The bus routes in Tokyo will take you almost anywhere you want to go. There are the local buses, the highway buses and of course, the Airport Limousine bus to choose from.
For a first timer, however, it can all get a little confusing. Below you'll find the basic essentials needed for getting around on a Tokyo bus. We've also included links to the various companies if you decide to try this and need further information.
The bus routes in Tokyo city are divided into East Tokyo and West Tokyo. The Toei bus company operates in the East and the Keio bus company runs the Western routes. As a general rule, buses tend to be more expensive than Tokyo train routes so, if you are on a budget, work out which one is best value for you.
It is possible to pay for your journey when you get on the bus either by cash or by using a pre-paid bus card that is available in bus stations and, in most cases, also from the driver.
If you pay in cash, put your coins or note into the machine in front of the driver and the machine will return any change owed to you.
If you use the paper pre-paid card, put your card in the same slot that people put in notes.

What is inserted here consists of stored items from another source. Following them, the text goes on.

NbSmSr2O6 (P3_1, trigonal) | ML-HSE06 hybrid DFT | optical dielectric constant: 3.89
Ba2CeMoO6 (I4/m) | ML-r²SCAN+U and HSE06 | optical dielectric constant: 5.30
gallium tantalate (P3_2, trigonal) | ML-r²SCAN0 | optical dielectric constant: 3.09
Sn4Li2Ba3Se9O3 (P-1, triclinic) | ML-r2SCAN meta-GGA | ε_elec from r2SCAN: 5.28
Ti2ZrO6 (P-31m, trigonal) | ML-HSE06 hybrid DFT | optical dielectric constant: 5.31
Al2MnSi2O8 (P2_1, monoclinic) | ML-r2SCAN meta-GGA | optical dielectric constant: 2.54
ZnSbF5 (Cc) | ML-HSE06 hybrid DFT | optical dielectric constant: 2.47
SrGe4O8 (P-1) | ML-r2SCAN meta-GGA | ε_elec from r2SCAN: 3.57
A fitted model's guesses for known or invented materials (not first-principles results).

| Formula | Symmetry | System | Method | Remark | ε(+1/0) − E$_v$ [eV] |
|---|---|---|---|---|---|
| Tl2HgSiTe4 | Pmn21 | Hg on Tl's site | ML-hybrid DFT (HSE06) | further charges may be stable | 0.8 |
| CuNbS3 | Pnma | Al on S's site | ML-hybrid DFT (HSE06) | further charges may be stable | 0.7 |
| BaAgSb | P6$_3$/mmc | Mn$_{Sb}$ | ML-hybrid DFT (HSE06) | further charges may be stable | 0.0 |
| CdInPS | R3m | O on P's site | ML-hybrid DFT (HSE06) | further charges may be stable | 1.5 |
| BeZnGe2As4 | I-4 | Fe on Zn's site | ML-r2SCAN with HSE06 band edges | further charges may be stable | 0.1 |
| Y$_3$InO$_6$ | Cmc2$_1$ | V$_{O}$ | ML-hybrid DFT (HSE06) | further charges may be stable | 3.5 |
| Ga$_2$O$_3$ | C2/m | Ni$_{Ga}$ | ML-DFT (r2SCAN) | further charges may be stable | 1.4 |
| alpha-Li$_2$O | - | Al$_{Li}$ | ML-hybrid DFT (HSE06) | further charges may be stable | 5.4 |
| CdSe | Fm$\bar{3}$m | F$_{Se}$ | ML-r2SCAN with HSE06 band edges | further charges may be stable | 0.6 |
| Y$_4$In$_2$O$_9$ | P$\bar{3}$c1 | V$_{O}$ | ML-r2SCAN with HSE06 band edges | further charges may be stable | 3.3 |
| CdV$_2$O$_6$ | C2/m | C$_{O}$ | ML-r2SCAN with HSE06 band edges | further charges may be stable | 2.6 |
| B$_4$As$_2$O$_9$ | P3 | B$_{i}$ | ML-hybrid DFT (HSE06) | further charges may be stable | 3.1 |
| ZnLi2GeS4 | I-4, tetragonal | S-on-Ge antisite | ML-DD-RSH-CAM | further charges may be stable | 1.8 |
| YCuSe$_2$ | P2$_1$/c | I$_{Se}$ | ML-r2SCAN with HSE06 band edges | further charges may be stable | 1.7 |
a-Si$_{0.77}$Zr$_{0.23}$O$_{1.455}$N$_{0.364}$; ML-r2SCAN+rVV10 (remark: a learned potential made the glass); density ρ 3.1 g/cm^3
monoclinic HfSe$_3$(001) covered by cubic TiTc(110); ML-r2SCAN+rVV10 (remark: this method failed a lab check); work of separation W$_{sep}$ 2.4 J/m^2
samarium dysprosium aluminum oxide SmDyAl$_2$O$_6$ in Pmn2$_1$, #31; ML-r2SCAN, quasi-harmonic to first order; direction-averaged linear expansion coefficient α$_L$(300 K) computed with the r2SCAN functional 7 10⁻⁶/K
Mg in I4/mmm, dilute W solute; ML-DFT-r2SCAN; solution energy relative to the elemental solute 2.1 eV
1L-PdSe$_2$/Pt(111); ML-r2SCAN+rVV10 with HSE06 band edges (remark: this method failed a lab check); Schottky barrier height for electrons 1.0 eV
LaScO$_3$/SrSnO$_3$ on a (001) Ba$_{0.5}$Pb$_{0.5}$HfO$_3$ substrate; an ML model of a dielectric-dependent hybrid + SOC (remark: this method failed a lab check); CBO (second layer − the first layer) -2.7 eV
La3Sc6Ga12Ir2Ru4 in P-3m1; ML-DFT-r2SCAN; elastic shear modulus 51 GPa
manganese aluminum oxide MnAl$_2$O$_4$ in P2$_1$/c, #14, neutral vacant oxygen site, oxygen-rich environment; ML-r2SCAN+U; defect formation energy 6.3 eV
sodium titanium iridium fluoride NaTi$_3$IrF$_{15}$ in P2$_1$, #4; ML-DFT-HSE06; electronic contribution to the dielectric constant 2.5
TbOsB4 in Pbam; ML-DFT-r2SCAN; free-carrier plasma frequency 2.8 eV
barium yttrium molybdenum oxide Ba$_3$Y$_2$MoO$_9$ in C2/c, #15; ML-DFT-r2SCAN; ε$_s$ 39
iron iridium silicide Fe$_3$IrSi$_4$ in P3, #143, (02$\bar{2}$1) surface; ML-DFT-PBEsol; specific surface energy 2.5 J/m^2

ML-r2SCAN predicts that Zr<sub>3</sub>NbC<sub>2</sub>N<sub>2</sub> (R-3m) has a shear modulus of 180 GPa.
ML-HSE06 with spin–orbit coupling gives the AlSb<sub>0.125</sub>As<sub>0.875</sub>/AlAs interface on a (001) InP substrate (remark: this method failed a lab check) an electron barrier from the first layer into the second of -0.03 eV.
an ML model of a dielectric-dependent hybrid with spin–orbit coupling gives the β-Al<sub>1.5</sub>In<sub>0.5</sub>O<sub>3</sub>/β-Al<sub>1.25</sub>In<sub>0.5</sub>Ga<sub>0.25</sub>O<sub>3</sub> interface on a (001) β-Al<sub>0.5</sub>Ga<sub>1.5</sub>O<sub>3</sub> substrate (remark: this method failed a lab check) a hole barrier from the first layer into the second of -0.16 eV.
ML-r2SCAN predicts that ScGa7N8 (Cm) has an electronic permittivity by r2SCAN of 5.59.
ML-r2SCAN predicts that glassy In–Mg–Ga–O (23.1 at.% In, 13.7 at.% Mg, 6 at.% Ga and 57.3 at.% O) (remark: a learned potential made the glass) has a static dielectric constant of 13.7.
ML-r2SCAN+rVV10 gives the (001) surface plane of calcium indium phosphide (Ca<sub>3</sub>In<sub>2</sub>P<sub>4</sub>) (C2/c) (from the bulk band edges) an ionization energy of 3.81 eV.
ML-r2SCAN gives the (100) surface of Co2Cu8Pd3 (Cmcm) a surface energy of 1.71 J/m2.
ML-r2SCAN predicts that intermetallic TiFeRhCo (Amm2) has a plasma frequency of 3.75 eV.
ML-r2SCAN predicts that intermetallic YPd<sub>2</sub>Zn (P6<sub>3</sub>/mmc) has a phonon-limited resistivity at 300 K of 15.7 μΩ cm.
ML-r2SCANh gives ZnTeO<sub>4</sub> (Pnc2) an estimated band gap of 2.36 eV.
ML-r2SCAN+rVV10 with HSE06 band edges gives CuPd(110) bonded to corundum-type Al<sub>2</sub>O<sub>3</sub>(01−12) an electron barrier of 4.45 eV.
ML-r2SCAN gives strontium calcium nickel nitride (SrCaNiN<sub>2</sub>) (Pnma) a hole mass of 2.95 m_e.
ML-r2SCAN+D3 predicts that glassy GeSiSe (atomic ratio Ge:Si:Se = 20:14:66) (remark: a learned potential made the glass) has an estimated gap without tail states of 1.83 eV.
ML-r2SCAN gives lead calcium cobalt oxide (PbCaCo<sub>2</sub>O<sub>6</sub>) (I4mm) a formation energy of -1.54 eV/atom.
ML-HSE06 with spin–orbit coupling gives the GaSb<sub>0.625</sub>As<sub>0.375</sub>/In<sub>0.1875</sub>Al<sub>0.1875</sub>Ga<sub>0.625</sub>As interface on a (001) AlAs<sub>0.6875</sub>Sb<sub>0.3125</sub> substrate (remark: this method failed a lab check) an electron barrier from the first layer into the second of -0.25 eV.
ML-r2SCAN predicts that barium scandium molybdenum oxide (Ba<sub>3</sub>Sc<sub>2</sub>MoO<sub>9</sub>) (C2/c) has a mean electron effective mass of 1.45 m_e.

It automatically deducts the amount of your journey from your total credit.
Other options are the Suica card or Pasmo rail card that can be used on buses and trains. You swipe these on the panel next to where people put in their cash and again, the machine automatically deducts your fare from your balance.

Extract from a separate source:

Properties predicted by machine learning for real and hypothetical materials:

Within ML-r²SCAN, the (001) LaRuIn₂ surface (Cmcm, #63) is found to have an electron work function of 3.95 eV. Interstitial N in Pb2ZrO4 (I4/mmm) was studied in an ML model of the study of a defect (r2SCAN, against HSE06's band edges) (remark: further charges may be stable), where its defect formation energy for a midgap Fermi level, minimized over the allowed atomic chemical potentials equals 4.09 eV. Within ML-r²SCAN, the Y/c-BN(001) interface is found to have an interfacial energy γ of 0.93 J/m². a β-Al₁.₂₅In₀.₅Ga₀.₂₅O₃/β-Al₁.₂₅In₀.₂₅Ga₀.₅O₃ heterostructure, strained to β-Al₀.₂₅Ga₁.₇₅O₃ (010) was studied in an ML model of a dielectric-dependent hybrid with spin–orbit coupling (remark: this method failed a lab check), where its VBO (first layer relative to the second layer) equals 0.01 eV. Within ML-r²SCAN, Fe₅La₃ (Im-3m, #229) is found to have a free-carrier plasma frequency of 2.71 eV. a-Ge₁₂Si₂₀S₆₈ was studied in an ML model of a learned potential, where its mass per unit volume equals 1.83 g/cm³. Ge₁₅H₁₅Cl₂N₃O₄ (P-1, #2) was studied in ML-r2SCAN+rVV10, where its average electron effective mass equals 1.74 m_e. Y₆Ge₃S₁₄ (P3, #143) was studied in ML-DD-r2SCANH with spin-orbit coupling, where its predicted electronic band gap equals 2.20 eV. In0.875Al0.0625Ga0.0625Sb/In0.1875Al0.8125Sb on In0.9375Ga0.0625Sb(001) was studied in ML-HSE06 with spin–orbit coupling (remark: this method failed a lab check), where its VBO (first layer relative to the second layer) equals 0.15 eV. Within ML-HSE, the (110) surface of MgMo(PO4)2 (P-1) (from the bulk band edges) is found to have a VBM depth below vacuum of 7.49 eV. The neutral point defect Va_{N} in MgZrN₂ (R-3m, #166) (N-rich) was studied in ML-r²SCAN, where its defect formation energy equals 3.63 eV. Within ML-r²SCAN, Gd2SnO4Te (Pbcm) (remark: without LO-TO splitting) is found to have a highest optical phonon frequency at Γ of 662 cm-1. Cr on Zn's site in ZnGa2S4 (I-4) was studied in ML-r2SCAN with HSE06 band edges (remark: further charges may be stable), where its (0/1-) defect level above the top of the valence band equals 2.71 eV. Within ML-r²SCAN, Lu2ZnO4 (C2/m) is found to have a shear modulus μ of 62 GPa. an Al₀.₃₁₂₅Ga₀.₆₈₇₅P₀.₇₅Sb₀.₂₅/In₀.₄₃₇₅Ga₀.₅₆₂₅P heterostructure, strained to GaAs (001) was studied in ML-HSE06 with spin–orbit coupling (remark: this method failed a lab check), where its VBO (first layer relative to the second layer) equals 0.40 eV. Cs3Cu2Br5 (Pnma) was studied in ML-r2SCAN+rVV10, where its average electron effective mass equals 0.42 m_e. the (101) In₆TeO₁₂ surface (P-1, #2) was studied in ML-r²SCAN, where its VBM depth below vacuum equals 6.88 eV. Within an ML model of a dielectric-dependent hybrid with spin–orbit coupling, a β-AlIn₀.₂₅Ga₀.₇₅O₃/β-Al₁.₅Ga₀.₅O₃ heterostructure, strained to β-Sc₂O₃ (001) (remark: this method failed a lab check) is found to have a CBO (second layer relative to the first layer) of 0.77 eV. Mo₂P₂O₁₁ (Cm, #8) was studied in ML-r2SCAN+U, where its average electron effective mass equals 6.5 m_e. Within ML-r2SCAN+rVV10, Ta(110) deposited on Pt-terminated delafossite-type PtCoO₂(0001) (remark: this method failed a lab check) is found to have an interfacial cleavage energy of 6.59 J/m². Within ML-r²SCAN, Na₃Pb₂UO₆ (C2/m, #12) is found to have a predicted electronic band gap of 2.03 eV. cubic CaF₂(111) on top of cubic BaSnO₃(100), lattice match 2 was studied in ML-r2SCAN+rVV10 with HSE06 band edges, where its VBO (film relative to the substrate) equals -2.96 eV. FeThTe (F-43m, #216) was studied in ML-r2SCAN+rVV10, where its isotopically pure average lattice thermal conductivity at 300 K (r2SCAN, BTE) equals 7.3 W m-1 K-1. Fe2Mn2Al (R-3m) was studied in ML-r²SCAN, where its free-carrier plasma frequency equals 3.55 eV.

Estimates from a network trained on simulations for real and hypothetical materials:

With ML-r²SCAN, we obtain for tetragonal Fe6 Mn9 Pb1 Tl1 (space group #127) an estimated band gap of 0.00 eV. Calculations on orthorhombic Li2 Mo3 O20 Ti5 (space group #30) with ML-r²SCANh yield a formation energy of -2.75 eV/atom. Calculations on the PtTe2/TiS3 monolayer contact with ML-r²SCAN+rVV10 yield a unrelaxed work of separation of 0.34 J/m². With ML-r²SCAN+rVV10, we obtain for PdAs2S4 (space group R-3m) an estimated band gap of 0.06 eV.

Bus stops in the city center will usually have major destinations marked in English as well as Japanese. However, the further you get from the center, the less likely you are to find this luxury.
When you want to get off, there are buzzers all along the body of the bus and you just have to push one to alert the driver that your stop is coming up. Normally the doors in the middle of the bus will open for people to get off.
For further details about the Toei bus routes in Tokyo, follow the link.
Unfortunately, we are not aware of any English information sites for the Keio service in the West. If this changes, or if you know of any relevant resources, please share it and we'll update the page with the info.
You can use this route to go and see the Grand Sumo Tournament, to check out the backstreets of Ueno, or to see Sensoji Temple in Asakusa. For more information about this Toei bus option, visit their Shitamachi route and bus guide.
If you are travelling long distance then, unlike the local bus routes, you can save money by using the highway bus. On average it is around 20% - 50% cheaper than the train. If you want to use this option then you will need to book ahead, especially if you are going to be traveling at popular times of year.
You can book your tickets through travel agents in advance. Ask at home before leaving whether they can help you with this. Otherwise you can book in the major bus terminals in Tokyo. The Japan Rail Pass is only valid for a few of the highway bus routes.
Check with JR to see if the bus routes in Tokyo you want to follow are covered.
Last but not least, have a good phrasebook with you just in case you need some extra help!